Anaïs Nin was one of the key diarists of the 20th century. Her most famous work though was Delta of Venus. According to Penguin Modern Classics, this book was as influential and revelatory in its day as Fifty Shades of Grey is today. Delta of Venus is now considered to be a groundbreaking anthology of erotic short stories. Each of the 14 stories is written in a vibrant and impassioned prose that literary critics say, evoke the essence of female sexuality in a world where, “only love has meaning.”
Do not seek the because – in love there is no because, no reason, no explanation, no solutions.
Nin’s diaries chronicle her search for fulfillment in what was often for women a painfully restrictive era (I’d say to be a woman today is still pretty fucking difficult, men love to objectify and control the ‘fairer sex’ [sic]*). She began these diaries in 1914 at the age of eleven and kept writing them until she passed away, some 60 years later.
In 1936 she published House of Incest a 72-page novel, where she vividly narrated incidents with her father that highlighted the inappropriate physical relationship she had with him. The book contemplates a dream that she calls ‘hell’, a hell that she wants to break loose from, a nightmare that she wants to wake up from, but seems to be trapped within.
We do not see things as they are, we see them as we are.
Anaïs Nin is said to have classified herself into the erotica genre without any sense of shame and is now considered to be one of the boldest female writers of erotica, with a renowned ability to project astutely both ‘masculine’ and ‘feminine’ characters (indeed, she may be one of the best full stop, can you name a better fe/male writer of erotica? Fifty Shades was also penned by a female author).
You cannot save people, you can only love them.
* It’s an unfortunate fact that throughout history women have often been valued based largely on their looks. The term ‘fairer sex’ also implies delicateness. The phrases is now considered dated and, when used, may also have humorous (sic) intentions. The phrase’s etymology is ever so interesting!
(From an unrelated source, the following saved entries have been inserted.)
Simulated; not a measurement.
{"subject": "A step of wet etching: the Ge–Sn bond of GeH₃–SnH₃, attacked in water by HF, with 3 further water molecules", "context": "The cluster is a free molecule that stands for one site of GeSn, with no lattice to hold it. The etchant is met in dilute HF. Clusters and etchants are crossed systematically, so this needn't be a workable etch, and one step's rate isn't a film's etch rate.", "cluster_smiles": "[GeH3:1][SnH3:2]", "etchant_smiles": "[FH:3]", "numbered_atoms": "1 is the centre, 2 leaves it, and 3 or an atom like it attacks. Protons on N, O, S and halogens are free to move, so the names are of the starting forms.", "total_charge": 0, "method": {"search": "A learned potential (OrbMol-v2), with a correction for the solvent that we fitted to DFT, searched at random for the complexes, intermediates and saddles, with protons passing directly or by way of the other molecules. It kept only paths on which the named etchant breaks the named bond, though a water may bind the centre too, and which leave the cluster's other bonds whole. So an attack by another of the molecules, on another bond or on a capping group may be faster. Most of that search ran on a quicker network that we taught to copy the potential, which then refined the lowest. All structures are closed shells, so no path by way of radicals, or of the solid's own electrons and holes, was searched.", "structures_and_vibrations": "B3LYP-D4 in PySCF, in a C-PCM continuum of water with SMD's radii (but at least 2 Å for metals), then converged the lowest candidates, followed each saddle downhill to both its ends by relaxations in short steps, and gave the vibrations, by differences of its forces. Its basis is def2-SVP on H to F, and def2-TZVP on heavier atoms without the main groups' f functions, with diffuse functions on N, chalcogens and halogens. Every structure, vibration and energy here is from DFT or beyond. B3LYP-D4 can misjudge two unlike saddles by 30 kJ/mol against ωB97M-V, so one that it passed over may be lower in that method.", "energies": "Final energies are single points by PySCF, in the def2-TZVPD basis with density fitting, in SMD's continuum of water at 25 °C, with SMD18's radii for Br and I and at least 2 Å for each metal. Elements past Kr have def2's scalar-relativistic core potentials, and there is no other relativity, no spin–orbit coupling and no counterpoise correction. The second continuum is C-PCM, with 1.2 times the van der Waals radii (1.32 Å for H, and at least 2.4 Å for metals) and no surface tensions. The values in a vacuum are on the same structures. There most ions with two or more negative charges don't 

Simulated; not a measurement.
{"material": "amorphous Si₀.₈Al₀.₂O₁.₉ on monolayer WSe₂", "family": "amorphous insulators on monolayer channels", "design": {"channel": "WSe2", "host": "Si", "guest": "Al", "share": 0.2, "nitrogen": 0}, "what": "one periodic stack of amorphous Si₀.₈Al₀.₂O₁.₉ and monolayer WSe₂, with two interfaces", "formula": "Al10W12H8O99Se24Si40", "method": "A stack is periodic, with one perfect trigonal prismatic sheet of 12 formula units between the two faces of a film of the insulator. The film was melted and quenched alone by the learned potential PET-MAD, with every mass set to 25 u, and four hydrogens on each face, which extra anions balance (two H₂O in an oxide). Restraints kept it within 21 Å, the anions apart, and each hydrogen on an anion near its face. That potential, with D3's dispersion, laid the sheet on the film and set the stack's height. Then r²SCAN+rVV10 relaxed its atoms for up to about eight steps at Γ, and r²SCAN at one other k-point lined up the sheet and the film's middle by the potentials at their atoms. The insulator's edges are medians over 6 cells of the glass alone, which PET-MAD quenched and r²SCAN relaxed. They are from PBE0 with 1/ε∞ of exact exchange, in one snapshot of PET-MAD's zero-point and 300 K vibrations. The sheet is cut from the 2H crystal, as r²SCAN+rVV10 relaxes that. Its edges are the free sheet's in HSE06, each moved as spin–orbit coupling moves r²SCAN's. The code is our DFT code, but for the crystal, the spin–orbit shifts and the glass's ε∞, which are VASP's.", "check_against_measurements": {"summary": "This method failed its check, against 20 barriers for holes by photoemission on MoS₂ and WS₂ of one or more layers. A change of insulator was 1.31 eV off (root mean square), where 0.5 was allowed and predicting no change gives 1.28. The values were 1.0 eV off, and the worst, one each of TiO₂ and ZnO, 2.5 eV. Three changes of channel on silica were 0.95 eV off, against 0.57. Six conduction edges by internal photoemission were from 0.4 eV too low to 1.4 eV too high. These figures are from before hydrogen was tethered to the anions in the melt. The channel's gap, which the barrier for electrons subtracts, is unchecked, as are the density, the permittivity and the bonds.", "properties": {}}, "caveats": ["The barriers rest on the dipoles of the film's faces, which the potential and the assumed amount of hydrogen set, and the standard errors leave that out. The potential feels no long-range field, and nothing keeps a film unpolarised. So a stack's barriers are for the film's middle, between faces whose own can differ by 2 eV. An insulator that is grown on a sheet may meet it quite differently, and its screening of the sheet's gap isn't included.", "A stack has a gap if r²SCAN gives it over 0.3 eV at its one k-point. The others are averaged in, and the mean is unsound if they are the majority.", "By our own rule, a cell is partly crystallised if its cations' strongest Bragg peak is over half a perfect crystal's. Glassy ones have 0.15 to 0.4 of it, and some lie between.", "The hybrid's gaps of these glasses can miss those of real films by about 2 eV either way. Silica's is 9.9 eV against a measured 8.9 (Afanas'ev and Stesmans, 2000).", "The quick quench leaves defects in some films, such as molecules of water, or silicon with under four anions."], "against_photoemission": "This very pair wasn't compared. In the check's SiO₂ on multilayer WSe₂, the insulator's conduction edge over the channel's valence edge is 0.41 eV below one group's measured value. This design may miss by another amount.", "this_stack": {"electron_barrier_ev": 2.464, "hole_barrier_ev": 4.75, "r2scan_gap_at_one_k_point_ev": 2.292}, "mean_of_all_stacks": {"electron_barrier_ev": 1.92, "hole_barrier_ev": 5.294, "percent_with_a_gap": 100.0}, "partly_crystallised": false, "strongest_bragg_peak_of_the_cations": 0.177, "closest_pair_across_without_hydrogen": {"atoms": "Se–O", "angstrom": 3.09}, "hydrogens_on_no_anion": 0, "oxygens_with_two_or_more_hydrogens": 0, "silicons_with_under_four_anions": 0, "quench_ps": 13.8, "structure_from_learned_potential": {"lattice_angstrom": [[11.424, 0.0, 0.0], [-5.712, 9.894, 0.0], [0.0, 0.0, 28.907]], "sites_fractional": [["W", 0.1638, 0.6696, 0.0503], ["Se", 0.8305, 0.3358, 0.9929], ["Se", 0.8314, 0.3381, 0.1074], ["W", 0.3302, 0.0018, 0.0502], ["Se", 0.9977, 0.67, 0.9924], ["Se", 0.9974, 0.6694, 0.1079], ["W", 0.1633, 0.1687, 0.0504], ["Se", 0.83, 0.8361, 0.9931], ["Se", 0.8307, 0.8354, 0.1083], ["W", 0.3304, 0.5031, 0.0506], ["Se", 0.9956, 0.1679, 0.9936], ["Se", 0.9978, 0.1703, 0.1078], ["W", 0.4963, 0.8352, 0.0508], ["Se", 0.1642, 0.5028, 0.9928], ["Se", 0.164, 0.5033, 0.1079], ["W", 0.4977, 0.3355, 0.0503], ["Se", 0.1635, 0.0025, 0.9927], ["Se", 0.1637, 0.0024, 0.1078], ["W", 0.664, 0.6694, 0.0505], ["Se", 0.3308, 0.3363, 0.9932], ["Se", 0.3303, 0.3356, 0.1075], ["W", 0.8307, 0.0021, 0.0512], ["Se", 0.4973, 0.6694, 0.9934], ["Se", 0.4971, 0.6692, 0.1082], ["W", 0.6641, 0.1701, 0.0508], ["Se", 0.3314, 0.8357, 0.9927], ["Se", 0.3299, 0.8358, 0.1081], ["W", 0.8312, 0.5037, 0.05], ["Se", 0.498, 0.1688, 0.9929], ["Se", 0.4966, 0.1685, 0.1078], ["W", 0.9971, 0.8356, 0.0504], ["Se", 0.6638, 0.5029, 0.9927], ["Se", 0.6641, 0.5024, 0.1077], ["W", 0.9975, 0.3367, 0.0504], ["Se", 0.6649, 0.0031, 0.9945], ["Se", 0.6632, 0.0024, 0.1082], ["O", 0.1343, 0.2857, 0.5512], ["Si", 0.8983, 0.1897, 0.4562], ["Si", 0.2496, 0.806, 0.5656], ["O", 0.8507, 0.8288, 0.3403], ["O", 0.1204, 0.2274, 0.2948], ["Si", 0.2675, 0.0702, 0.5355], ["O", 0.2961, 0.7821, 0.3216], ["O", 0.2417, 0.5231, 0.5976], ["O", 0.423, 0.711, 0.4544], ["O", 0.4886, 0.764, 0.8171], ["O", 0.8583, 0.6275, 0.4013], ["O", 0.1672, 0.6998, 0.8597], ["Si", 0.4185, 0.7757, 0.771], ["O", 0.2224, 0.1383, 0.2307], ["Si", 0.9782, 0.8668, 0.6856], ["O", 0.4999, 0.416, 0.6103], ["O", 0.2734, 0.9555, 0.5664], ["O", 0.725, 0.6285, 0.5825], ["Si", 0.2426, 0.845, 0.832], ["Si", 0.9033, 0.0693, 0.7895], ["O", 0.0667, 0.8972, 0.7334], ["O", 0.5227, 0.158, 0.4278], ["Si", 0.3521, 0.2939, 0.2349], ["O", 0.1547, 0.7221, 0.523], ["O", 0.9912, 0.999, 0.6623], ["Si", 0.8946, 0.2156, 0.241], ["O", 0.7373, 0.9941, 0.3539], ["Si", 0.742, 0.1351, 0.8568], ["Si", 0.3993, 0.0278, 0.4519], ["O", 0.9474, 0.9584, 0.8014], ["O", 0.1894, 0.0832, 0.3751], ["O", 0.0115, 0.2135, 0.813], ["O", 0.1548, 0.1965, 0.4633], ["O", 0.7632, 0.5305, 0.6919], ["O", 0.48, 0.3084, 0.207], ["O", 0.739, 0.2348, 0.3725], ["O", 0.6412, 0.5879, 0.7562], ["Al", 0.636, 0.8189, 0.8471], ["O", 0.7828, 0.3071, 0.681], ["O", 0.927, 0.1191, 0.4999], ["Si", 0.1497, 0.6978, 0.3454], ["Si", 0.1535, 0.5709, 0.7357], ["O", 0.0462, 0.4562, 0.5372], ["O", 0.1383, 0.6783, 0.7034], ["O", 0.5733, 0.2293, 0.6163], ["Si", 0.6056, 0.1948, 0.6662], ["Si", 0.731, 0.3925, 0.716], ["Si", 0.072, 0.5486, 0.84], ["O", 0.3055, 0.9411, 0.4078], ["Al", 0.9427, 0.7861, 0.3806], ["O", 0.9953, 0.3456, 0.4459], ["Si", 0.5832, 0.581, 0.6101], ["O", 0.4442, 0.7818, 0.6527], ["Si", 0.8276, 0.5445, 0.4484], ["O", 0.5481, 0.0405, 0.6733], ["Si", 0.2531, 0.3772, 0.2829], ["Si", 0.0364, 0.2789, 0.8642], ["O", 0.2814, 0.5058, 0.5072], ["O", 0.2999, 0.0616, 0.4816], ["O", 0.1911, 0.7328, 0.6143], ["O", 0.8209, 0.6989, 0.2593], ["O", 0.8826, 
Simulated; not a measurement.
{"series": "Guests put into the same voids of amorphous Ta₄N₅, in which only the guest changes", "guest": "Mg", "host": "amorphous Ta₄N₅", "what": "One extra Mg atom, put in turn into each cell's roomiest void and the roomiest that lies 4.5 Å or more from that, and the lowest way that was found out of the place in which it comes to rest. That can be the site of a host atom, which it has pushed away. These are single hops, often uphill or with neighbours moving too, and not a path across the film.", "method": "Plane-wave PAW DFT in our DFT code, in neutral cells at the host's own lattice, with a Gaussian smearing of 0.1 eV and no vibrational terms. r²SCAN relaxed the atoms to about 0.025 eV/Å, and ran climbing-image elastic bands to 0.06, at the one k-point (¼, ¼, ¼) and without the program's default test that a top has only one unstable direction. Its energies are single points with a search for lower electronic states, on a shifted 2×2×2 mesh, with a smooth cutoff centred on 510 eV, and are extrapolated to no smearing. PBEsol and RPBE have the same structures, scaled to the host's volume in that functional, with no relaxation or search of their own, so a very low barrier can come out negative. They start from r²SCAN's state, or for a foreign guest from V to Ni afresh, with a moment on it.", "search": "The learned potential PET-MAD-S 1.6 let the guest fall, up to six times, to any lower state that it found within 2 Å or behind a barrier under 0.3 eV. It then pulled it in up to 16 directions until it rested in a well 2 Å or more away, and relaxed up to six of those paths. r²SCAN ran up to four of the lowest. From r²SCAN's start, another learned potential then made bands to up to 32 points around the guest, and r²SCAN ran up to three of the lowest. Where r²SCAN met a lower start, both searches proposed again from there, for up to six rounds in all. r²SCAN's lowest band from the last start that moves the guest 1.8 Å or more is given, with any that ends in a well preferred.", "definitions": "The solution energy is the cell's with the guest, less the host's and that of an atom of the guest's element. Where the host relaxed to a lower state once the guest was taken out, that state is the reference (host_settled_by_eV). The barrier is the path's top over its start, and the top over the element is the sum of those two. Any settling of the glass along the path counts in its top and end. An element's reference is its crystal, relaxed in each functional: hexagonal close-packed Mg. A rate is (kT/h) exp(−barrier/kT), with that prefactor assumed, for a guest that is already at the start. It ignores the hop back, and so is no rate of diffusion. Neighbours lie within 0.45 Å of the sum of the two covalent radii. Charges and volumes are Bader's, and are null where the program warned of unstable basins at or beside the guest, and for Be, whose charges proved erratic. Moments are Hirshfeld's, and in a host that is otherwise no magnet a small one on the cell alone may be an artefact. atoms_near lists those within 3.6 Å of the guest, by their x, y and z from it in Å. band is at the one k-point, and gives each image's distance of the guest from its start in Å, and its energy in eV. Of the other bands, an unfinished one was usually stopped as too high, so its top is no saddle, and one to no well ends under 0.05 eV below its top. band's_warnings are the program's own codes. estimated_change_at_a_relaxed_volume_eV comes from the pressures and the bulk modulus, and isn't included in any value.", "lab_check": "This missed its check. It rests on three loose measurements of Cu's activation energy, with a mark of 25% on average. The last probably includes the energy of solution, and our mean top over the element is 58% under it. We found no value that we could use for amorphous Ta–N, Ta–Si–N, Ti–Si–N, W–N or a carbide. In 32 scored cases in metallic glasses the same barrier was on average 53% off, and too low in all. So these single hops' barriers and rates shouldn't be taken for those of long-range diffusion. No solution energy was checked.", "known_errors": "Sites differ, so in nitrides and carbides a case's mean solution energy has a standard error of about 0.24 eV (34% of its typical size), and its mean barrier one of 0.23 eV (18%). In other hosts those are 0.16 eV (26%) and 0.18 eV (16%). A missed path leaves a barrier too high, and a missed site leaves a solution energy too high and usually its barrier too low. The later rounds of the search lowered the first round's top by over 0.1 eV in 161 of 791 voids. In 5% of hops the motion across the top is chiefly the host's, so the barrier of the guest's own step may differ. In 15 cases, a search twice as hard from another seed moved 90 solution energies by a mean of 0.24 eV (31% of their mean size): 22 down and 14 up by over 0.1 eV, and at worst by 2.0. It moved 88 barriers by a mean of 0.29 eV (22% of their mean size): 22 down and 24 up by over 0.1 eV, and at worst by 2.5. It moved those 15 cases' mean barriers by a mean of 0.16 eV (12% of their mean size). Going from the one k-point to the mesh moved 1309 barriers of voids and vacancies by a mean of 0.05 eV (5% of their mean size), and a 3×3×3 mesh then moved 16 voids' barriers by a mean of 0.02 eV (1% of their mean size). VASP's r²SCAN, on the same structures, differed from 23 barriers by a mean of 0.005 eV (0.5% of their mean size). The test of a top's order left 13 voids' barriers unchanged, 12 of them in metallic glasses. Three more, in trial cells of nitrides, gave no comparison, as the repeat found a lower start. No larger cell was tried.", "the_host": {"cells": "3 periodic cells with no surface, chosen from four or five for a low energy and no strong Bragg peak, though so small a cell can be partly ordered or demixed. Learned potentials quenched them from the melt (NEP89, under 1 GPa, at about 600 K/ps), with springs to keep hot anions from pairing. The learned PET-MAD-S 1.6 annealed each briefly and kept whichever of 330 or more local disturbances, swaps of unlike atoms among them, lowered it, and r²SCAN relaxed it to about zero stress. Such a glass can still settle further, and a deposited film can be more porous, less pure or crystalline.", "atoms_in_a_cell": {"N": 65, "Ta": 52}, "in_r²SCAN_without_spin": {"density_g_cm3": 12.26, "one_cell's_rough_bulk_modulus_GPa": 240, "states_at_the_Fermi_level_per_eV_and_atom": 0.22, "mean_Bader_charges_e": {"N": -1.66, "Ta": 2.08}}}, "over_the_voids": {"solution_energy_eV": {"count": 6, "mean": {"r²SCAN": -0.31, "PBEsol": -0.56, "RPBE": 0.02}, "r²SCAN's_range": [-0.93, 0.91], "r²SCAN's_standard_error": 0.26, "methods'_agreement_beyond_0.05_eV": {"on_each_member's_sign": {"agree": 5, "disagree": 1}, "on_each_pair's_order": {"agree": 13, "disagree": 0, "too_close_to_tell": 2}}}, "barrier_eV": {"count": 6, "mean": {"r²SCAN": 1.24, "PBEsol": 1.22, "RPBE": 1.09}, "r²SCAN's_range": [0.77, 1.76], "r²SCAN's_standard_error": 0.17, "methods'_agreement_beyond_0.05_eV": {"on_each_member's_sign": {"agree": 6, "disagree": 0}, "on_each_pair's_order": {"agree": 10, "disagree": 2, "too_close_to_tell": 3}}}, "top_over_the_element_eV": {"count": 6, "mean": {"r²SCAN": 0.93, "PBEsol": 0.66, "RPBE": 1.1}, "r²SCAN's_range": [0.4, 1.84], "r²SCAN's_standard_error": 0.21, "methods'_agreement_beyond_0.05_eV": {"on_each_member's_sign": {"agree": 6, "disagree": 0}, "on_each_pair's_order": {"agree": 14, "disagree": 0, "too_close_to_tell": 1}}}}, "voids": [{"cell": 1, "solution_energy_eV": {"r²SCAN": -0.19, "PBEsol": -0.44, "RPBE": 0.1}, "barrier_eV": {"r²SCAN": 0.77, "PBEsol": 0.81, "RPBE": 0.7}, "top_over_the_element_eV": {"r²SCAN": 0.58, "PBEsol": 0.37, "RPBE": 0.79}, "end_over_start_eV": {"r²SCAN": 0.58, "PBEsol": 0.75, "RPBE": 0.58}, "log10_of_the_hop's_rate_per_s": {"100 °C": {"r²SCAN": 2.5, "PBEsol": 1.9, "RPBE": 3.5, "spread": 1.6}, "400 °C": {"r²SCAN": 7.4, "PBEsol": 7.1, "RPBE": 7.9, "spread": 0.8}}, "in_r²SCAN": {"start's_distance_from_the_void_Å": 0.3, "at_the_start": {"neighbours": {"N": {"count": 7, "shortest_Å": 2.08, "mean_Å": 2.3}, "Ta": {"count": 10, "shortest_Å": 2.83, "mean_Å": 3.11}}, "charge_e": 1.72, "volume_Å³": 4.7, "moment_μB": 0.0, "atoms_near": "N -1.38 -0.68 1.40; N 1.29 0.34 1.82; N -0.85 -1.68 -1.26; N -1.06 1.92 0.62; N -0.35 1.06 -2.01; N 1.65 -1.43 -0.98; N 1.99 1.53 -0.47; Ta 2.75 -0.41 0.53; Ta 0.77 2.60 1.02; Ta 0.64 -0.65 -2.76; Ta -2.17 0.02 -2.02; Ta -0.55 0.22 2.99; Ta -2.23 -2.14 0.27; Ta -2.84 0.97 0.94; Ta -1.35 2.80 -1.17; Ta 0.46 -3.27 -0.72; N -3.34 -0.43 -0.46; Ta 1.29 2.49 -2.15"}, "host_atoms_displaced_over_1_Å_at_the_start": {}, "rise_in_the_cell's_pressure_on_insertion_GPa": 0.44, "estimated_change_at_a_relaxed_volume_eV": {"solution_energy": 0.0, "barrier": -0.02}, "at_the_top": {"neighbours": {"N": {"count": 5, "shortest_Å": 1.96, "mean_Å": 2.22}, "Ta": {"count": 7, "shortest_Å": 2.67, "mean_Å": 3.05}}, "charge_e": 1.7, "volume_Å³": 5.0, "moment_μB": 0.0, "atoms_near": "N -1.72 0.45 0.84; N 1.41 -0.41 -1.54; N 1.05 1.46 1.20; N -1.12 -0.60 -1.88; N 0.33 -2.45 0.67; Ta 2.55 0.78 -0.11; Ta 0.12 -2.33 -1.48; Ta -2.56 -1.06 -0.42; Ta -0.84 1.35 2.44; N 0.05 -0.41 3.04; Ta 2.01 0.16 2.63; Ta 0.39 0.50 -3.28; N 1.81 2.65 -1.13; N -1.41 3.10 0.01; Ta 2.39 -2.56 0.58; N -0.60 2.26 -2.71"}, "moving_most_across_the_top": "the guest", "at_the_end": {"neighbours": {"N": {"count": 4, "shortest_Å": 1.96, "mean_Å": 2.03}, "Ta": {"count": 8, "shortest_Å": 2.6, "mean_Å": 3.06}}, "charge_e": 1.67, "volume_Å³": 4.7, "moment_μB": 0.0}, "jump_Å": 2.89, "neighbours_left_behind": 13, "other_atoms_that_moved_over_1_Å": [], "band": [[0.0, 0.0], [0.0, -0.01], [0.7, 0.44], [1.3, 0.77], [1.9, 0.57], [2.4, 0.63], [2.9, 0.63]], "band's_warnings": ["neb_end_point"], "other_bands'_tops_eV": ["0.80", "0.80", "1.39 (unfinished)", "1.82 (unfinished)"], "moved_with_spin": false, "rise_in_the_cell's_pressure_from_start_to_top_GPa": 0.63}}, {"cell": 1, "solution_energy_eV": {"r²SCAN": -0.64, "PBEsol": -0.7, "RPBE": -0.24}, "barrier_eV": {"r²SCAN": 1.05, "PBEsol": 0.86, "RPBE": 0.98}, "top_over_the_element_eV": {"r²SCAN": 0.4, "PBEsol": 0.16, "RPBE": 0.74}, "end_over_start_eV": {"r²SCAN": 0.72, "PBEsol": 0.72, "RPBE": 0.6}, "log10_of_the_hop's_rate_per_s": {"100 °C": {"r²SCAN": -1.2, "PBEsol": 1.3, "RPBE": -0.3, "spread": 2.5}, "400 °C": {"r²SCAN": 5.3, "PBEsol": 6.7, "RPBE": 5.8, "spread": 1.4}}, "host_settled_by_eV": {"r²SCAN": 0.05}, "in_r²SCAN": {"start's_distance_from_the_void_Å": 0.5, "at_the_start": {"neighbours": {"N": {"count": 5, "shortest_Å": 2.06, "mean_Å": 2.22}, "Ta": {"count": 7, "shortest_Å": 2.76, "mean_Å": 3.07}}, "charge_e": 1.71, "volume_Å³": 5.1, "moment_μB": 0.0, "atoms_near": "N -1.55 -1.36 0.07; N 1.49 1.37 0.49; N -1.39 1.54 0.27; N 0.54 -1.27 1.84; N 2.02 -1.27 -0.89; Ta 0.15 -2.73 0.39; N 0.08 1.80 -2.15; Ta 0.05 2.51 1.42; Ta 2.80 0.63 -0.88; N -0.06 -2.55 -1.66; Ta -2.01 1.41 -1.82; N 0.04 1.15 2.84; Ta 1.95 0.28 2.36; Ta -2.85 0.52 1.33; Ta -2.08 -2.22 -1.77"}, "host_atoms_displaced_over_1_Å_at_the_start": {}, "rise_in_the_cell's_pressure_on_insertion_GPa": 0.93, "estimated_change_at_a_relaxed_volume_eV": {"solution_energy": -0.03, "barrier": 0.02}, "at_the_top": {"neighbours": {"N": {"count": 4, "shortest_Å": 2.05, "mean_Å": 2.14}, "Ta": {"count": 7, "shortest_Å": 2.95, "mean_Å": 3.19}}, "charge_e": 1.72, "volume_Å³": 5.3, "moment_μB": 0.0, "atoms_near": "N -1.31 1.35 0.80; N -1.34 -1.57 0.62; N 1.59 1.05 1.03; N 0.36 1.45 -1.60; N 2.19 -1.55 -0.37; Ta 0.17 2.19 1.97; Ta 2.94 0.35 -0.33; N 0.13 -2.81 -1.13; N 0.71 -1.61 2.48; Ta 0.34 -2.90 0.93; Ta -2.44 1.27 -1.66; N -2.74 -0.75 -1.53; Ta -2.65 0.22 1.83; Ta -1.88 -2.52 -1.22; N 0.17 0.83 3.39; Ta 2.08 -0.03 2.88"}, "moving_most_across_the_top": "Ta, 3.2 Å from the guest", "at_the_end": {"neighbours": {"N": {"count": 5, "shortest_Å": 2.04, "mean_Å": 2.2}, "Ta": {"count": 7, "shortest_Å": 2.98, "mean_Å": 3.19}}, "charge_e": 1.73, "volume_Å³": 5.4, "moment_μB": 0.0}, "jump_Å": 2.47, "neighbours_left_behind": 8, "other_atoms_that_moved_over_1_Å": ["Ta 2.5"], "band": [[0.0, 0.0], [0.5, 0.18], [0.6, 0.93], [0.8, 0.78], [0.9, 0.8], [1.0, 0.67], [1.1, 0.6], [1.6, 0.62], [1.9, 0.81], [2.3, 0.78], [2.5, 0.63]], "band's_warnings": ["neb_end_point"], "other_bands'_tops_eV": ["2.42 (unfinished)", "3.07 (unfinished)", "3.82 (unfinished)"], "moved_with_spin": false, "rise_in_the_cell's_pressure_from_start_to_top_GPa": -0.48}}, {"cell": 2, "doubts": ["Some of these results are doubtful; see the notes after them."], "solution_energy_eV": {"r²SCAN": -0.57, "PBEsol": -0.58, "RPBE": -0.23}, "barrier_eV": {"r²SCAN": 1.76, "PBEsol": 1.62, "RPBE": 1.49}, "top_over_the_element_eV": {"r²SCAN": 1.18, "PBEsol": 1.04, "RPBE": 1.26}, "end_over_start_eV": {"r²SCAN": 0.96, "PBEsol": 0.86, "RPBE": 0.77}, "log10_of_the_hop's_rate_per_s": {"100 °C": {"r²SCAN": -10.8, "PBEsol": -9.0, "RPBE": -7.2, "spread": 3.6}, "400 °C": {"r²SCAN": 0.0, "PBEsol": 1.0, "RPBE": 2.0, "spread": 2.0}}, "host_settled_by_eV": {"r²SCAN": 0.7}, "in_r²SCAN": {"start's_distance_from_the_void_Å": 0.7, "at_the_start": {"neighbours": {"N": {"count": 4, "shortest_Å": 2.06, "mean_Å": 2.21}, "Ta": {"count": 8, "shortest_Å": 2.84, "mean_Å": 3.1}}, "charge_e": 1.68, "volume_Å³": 5.4, "moment_μB": 0.0, "atoms_near": "N -1.75 1.00 -0.40; N 1.17 1.44 1.02; N 0.05 -1.01 -1.93; N -1.69 -1.77 0.28; Ta 0.11 -2.80 -0.48; Ta -1.56 0.44 -2.45; Ta -0.42 2.91 0.61; Ta 2.55 -1.06 -1.28; N 0.35 -2.62 1.60; N -1.04 0.00 2.96; Ta 0.75 0.83 2.94; N 0.49 2.87 -1.28; Ta 2.42 2.00 -0.81; N 2.13 0.72 -2.35; Ta -3.26 -0.39 0.42; Ta -1.39 -1.85 2.38"}, "host_atoms_displaced_over_1_Å_at_the_start": {"Ta": 1}, "rise_in_the_cell's_pressure_on_insertion_GPa": 1.16, "estimated_change_at_a_relaxed_volume_eV": {"solution_energy": -0.01, "barrier": -0.02}, "at_the_top": {"neighbours": {"N": {"count": 2, "shortest_Å":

‘sic’ used in brackets — [sic] — after a copied or quoted phrase is used to point out that while the phrases may be misspelt, odd or erroneous it is true to the original author’s words. Think of Donald Trump’s June 2019 Tweet ‘cocked and loaded.’ The usual idiom is “locked and loaded”, for which dates back to WWII and means literally: to prepare a firearm for firing by pulling back and ‘locking’ the bolt and loading the ammunition, and figuratively: to ready oneself for action or confrontation.